Exciting news! In an earlier post I described my conflict with doing stuff and having something to show for it. Well, it seems that I managed to get over it - at least partly. The past 1.5 months or so I've been rather busy learning Vulkan and hardware ray tracing, and have gotten rather far already!
Though this time I had a bit of help. Instead of doing everything from scratch, I decided to build upon the assets of a Finnish Game Jam 2015 game I was part of, WatDo. Btw, that year was a bit special. I didn't code a single line of (game) code, focusing solely on building the game tilemap with Tiled. Anyway - let's start by briefly talking about doing the new things, and then about the things themselves: learning Vulkan and RT, and also other engine-level stuff such as asset loading and abstractions.
I got inspired (more on a later post?) to finally build my other long-time dream - a game with dynamic 2D soft shadows and diffuse global illumination. Considering everything, I thought that my best bet was to learn hardware ray tracing, which in turn meant learning Vulkan. I had zero knowledge on RT, but I had meant to learn Vulkan on many occasions, as that is a modern high-performance graphics API with many improvements compared to even most modern OpenGL. Especially in the area of multithreading, which is a major focus area on my new "engine" in USGE. I was still rather sceptical of RT, but decided to move on with learning Vulkan first, as that was the pre-requisite and would be very useful by just itself, too.
Learning Vulkan
As I knew very little, it was easy to just start working through a tutorial, and having the tutorial to speak for itself. And for the longest time there even wasn't anything that could have be shared, as it was all just initialization and more initialization. In the end it took me two weeks to complete the tutorial and have a multisampled and textured triangle on the screen.
Quite a pleasant surprise, actually. A long time ago when I initially stumbled upon Vulkan and that very same tutorial, I estimated that it would take at least a month or two to complete it! And now I finished it in just two weeks! I even managed to backport my code hot reloading system, and with the new explicit APIs of Vulkan (and my own GLFW windowing code), it was slightly easier to accomplish it than with USGE which used OpenGL and Silk.NET.Windowing. Of course the initial discovery work done on the topic was extremely important; I'm hoping to share some details on a VLOG post later. But no promises.

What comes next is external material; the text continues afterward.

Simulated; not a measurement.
{"formula": "Fe(H2PO2)3", "space_group": "R-3", "property": "relaxed structure and formation energy", "method": {"name": "r²SCAN+rVV10", "program": "dft", "known_error": "On molecular and organic crystals with hydrogen in our tests, none with a Hubbard U, it put 14 formation energies 0.1 eV per atom below their measured enthalpies, and made volumes 5% too small, on average. Its competing phases and elements may have used any of our builds. Put on one zero, their energies agreed within 0.13 meV per atom in nine of ten, but about one magnetic run in fifty ended in another state."}, "notes": ["The hull is built from a list of measured and predicted phases of these elements, in the same method. Most of those were relaxed by a learned potential and then loosely by DFT, which in a few left the potential's cell as it was.", "In our tests the cohesive energies of 22 transition metals missed by 0.4 eV per atom on average, and a compound carries its elements' errors in proportion.", "The formation energy leaves out zero-point energy, which matters with so much hydrogen.", "A label such as Fe1 counts that element's sites, in the structure's order.", "Our list of phases has no other structure of this formula, so none was compared.", "Without a U, the gap in r²SCAN+rVV10 of a compound with moments on an open d shell can be several times too narrow.", "r²SCAN+rVV10 can choose the wrong magnetic order, or give one to a crystal that really has none."], "values": {"formation_energy_eV_per_atom": -1.205, "energy_above_hull_meV_per_atom": 107, "cohesive_energy_eV_per_atom": 4.12, "band_gap_eV": 2.24, "gap_is_direct": false, "least_direct_gap_eV": 2.25, "density_g_per_cm3": 2.57, "volume_Å3_per_atom": 10.14, "magnetic_order": "ferrimagnetic", "kind_of_order_is_decided_in_this_method": true, "net_moment_μB_per_formula_unit": 0.0, "dimensions_of_bonding": 1, "is_polar": false, "nearest_neighbours_Å": {"H–P": 1.4, "P–O": 1.52, "Fe–O": 2.01}, "neighbours": {"Fe1 and Fe2": "6 O at 2.01 Å [FeO₆ octahedron]", "H1 and H2": "1 P at 1.40 Å", "P": "2 H at 1.40 Å and 2 O at 1.52 Å (O–P–O 116°)", "O1 and O2": "1 P at 1.52 Å and 1 Fe at 2.01 Å (P–O–Fe 132 to 136°)"}, "lowest_mixture_of_other_formulas": [{"formula": "(H3PO4)2·H2O", "space_group": "P2_1/c", "share_of_atoms": 0.713, "formation_energy_eV_per_atom": -1.559, "structure_is_from": "the Materials Project"}, {"formula": "FeP2", "space_group": "Pnnm", "share_of_atoms": 0.15, "formation_energy_eV_per_atom": -0.464, "structure_is_from": "the Materials Project"}, {"formula": "H2O", "space_group": "R-3", "share_of_atoms": 0.113, "formation_energy_eV_per_atom": -1.067, "structure_is_from": "the Materials Project"}, {"formula": "FeP", "space_group": "Pnma", "share_of_atoms": 0.025, "formation_energy_eV_per_atom": -0.48, "structure_is_from": "the Materials Project"}], "energy_above_that_mixture_meV_per_atom": 107}, "measured": ["Measured at an unlisted temperature: a = 11.280 Å and c = 9.638 Å (Kuratieva and Naumov, Acta Crystallographica C, 2005; COD 2014305). The relaxed volume is 8.3% smaller. In the measured cell, the relaxed fractional coordinates put every atom but H within 0.13 Å of its measured place, and every H within 0.21 Å. A measured place of H is often rough, above all where it was found with X-rays, which hardly see H and put it too near the atom that it is bonded to.", "Measured: volume 11.06 Å³/atom (293 K, diffraction)."], "structure": {"cell": {"a": 10.761, "c": 9.707}, "sites": [["Fe", "3a", 0, 0, 0], ["Fe", "3b", 0, 0, 0.5], ["H", "18f", 0, 0.3409, 0.4187], ["H", "18f", 0.0698, 0.5049, 0.9046], ["P", "18f", 0.0129, 0.8057, 0.2461], ["O", "18f", 0.0432, 0.1702, 0.6182], ["O", "18f", 0.0538, 0.1739, 0.8839]], "relaxed_in": "r²SCAN+rVV10", "before_relaxation": {"source": "a measured one from the Crystallography Open Database", "space_group": "R-3", "cell": {"a": 11.28, "c": 9.638}, "sites": [["Fe", "3a", 0, 0, 0], ["Fe", "3b", 0, 0, 0.5], ["H", "18f", 0.0113, 0.3617, 0.4197], ["H", "18f", 0.0753, 0.5147, 0.8937], ["P", "18f", 0.0127, 0.8121, 0.2446], ["O", "18f", 0.032, 0.1596, 0.6178], ["O", "18f", 0.0505, 0.1648, 0.8827]]}}, "notes_on_the_results": {"notes": ["DFT reaches this structure both by itself and after a learned potential has taken the relaxation's first steps. No distortion of lower symmetry was looked for, except any that an order of spins or orbitals brings, so the crystal may be unstable against one.", "Its volume ends 8% smaller than in the measured structure from which it began. The calculation leaves out thermal and zero-point expansion.", "Through its 6 O, each Fe shares corners with 6 P. Through its 2 H and 2 O, P shares corners with 2 Fe.", "The strongest bonds, judged by their lengths, form chains, and the shortest contact between those is H–H at 2.19 Å. Between atoms other than H it is P–O at 3.19 Å.", "The formation energy is relative to ferromagnetic bcc Fe, H₂ molecules, black P (measured enthalpies usually start from red P or else from white P, which lies higher) and O₂ molecules.", "The relaxed crystal is itself among the listed phases, one from the Materials Project, and the Materials Project or the COD lists a sample in its space group.", "Its opposed Fe moments are equal, as in an antiferromagnet, and it counts as ferrimagnetic only because no symmetry relates their sites.", "The band gap is indirect, from the zone-boundary point k = (0, 1, 0.5) to the zone-boundary point k = (0.5, 0.5, 0). Both edges of the gap belong to the spin of the positive moments. The least direct gap within one spin lies at the zone-boundary point k = (0, 1, 0.5). Here k is in the reciprocal axes of the conventional cell."]}, "run_times": {"relaxation_and_ground_state": ["The learned potential PET-OMat, first guess at the structure, which DFT may not use (32 atoms): 11 s on 4 vCPUs (Intel Xeon).", "r²SCAN+rVV10 single point, 11 runs (spin-polarised): from 7 s (32 atoms, 3×3×3 k-mesh) to 22 s (128 atoms, 6 k-points, light settings) on 16 vCPUs (AMD EPYC), summing to 2.0 min.", "r²SCAN+rVV10 single point, 2 runs (32 atoms, light settings): 8 s (3×3×3 k-mesh) and 12 s (20 k-points, spin-polarised) on 4 vCPUs (AMD EPYC).", "r²SCAN+rVV10 relaxation, 6 runs (spin-polarised): from 12 s (32 atoms, 54 k-points, 2 steps) to 69 s (64 atoms, 72 k-points, 2 steps) on 16 vCPUs (AMD EPYC), summing to 2.5 min.", "r²SCAN+rVV10 single point with band energies, 2 runs (32 atoms, 144 k-points, spin-polarised): 14 s (bands at 19 k-points) and 22 s (bands at 33 k-points) on 16 vCPUs (AMD EPYC).", "Together these used 83 vCPU-minutes."]}}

The tutorial I used was perhaps intentionally focused on NOT building abstractions on top of the Vulkan functionalities, so after I finished the tutorial I slowly began building those missing pieces for the most common functionalities, concurrently with learning new stuff. But with an asterisk. I intentionally tried not to abstract too many things, as I still know very little about Vulkan and the use cases. I've also read too many horror stories on just building engine abstractions and losing all will to continue after that work is "done". And in the olden times that's exactly how I rolled, and it was glorious! Cool stuff can be done even without great abstractions, to a point. So let's do just that and see where we end up. Especially when there are some rather major engine-level things I'm yet to do (and don't yet know how to best to them), and all those can affects things by a lot.
Learning ray tracing
Confident in my abilities and the success with Vulkan, I started learning about ray tracing. A task I was expecting to fail. But after reading a few papers and watching a couple of videos on the topic, I managed to astonish myself even more. It took me only a week to produce an image containing ray traced elements, and that's on top of the work spent on tilemap rendering stuff. Some of the more helpful videos were:
- Nvidia ray tracing essentials (theory)
- Bringing ray tracing to Vulkan (for general overview)
- Advanced RT stuff (and part 2 also)
- Introduction to DirectX raytracing (more hands-on with the APIs)
- Lecture on Vulkan RT APIs (Vulkan version of the APIs)
- Finally, a Rendertoy shader which helped me understand the theory of 2D
But three weeks. For learning Vulkan and ray tracing from scratch. I'm extremely happy for such and accomplishment.
And at this point I was eager to publish something, too! Something small. But shooting a whole VLOG post still felt a daunting task, and even writing a blog post would have been too much. But a microblog was the right size, so I tweeted about my accomplishments :)
I continued working on RT at a great pace, and and shared a few more images on Twitter in a short timeframe. The images also deserved some kind of descriptions, so I did my best while staying inside the 260 character limit. But that felt too restrictive, and I yerned for a good old blog post. But that was too much. So I stopped posting, and turned my full attention to just doing stuff.
And just kept on doing stuff. While the initial ray traced images were easy to produce, further improvements were increasingly harder. At some point I finally managed to decide that RT things had reached a checkpoint, and I could / should / had to work on some other areas for a change.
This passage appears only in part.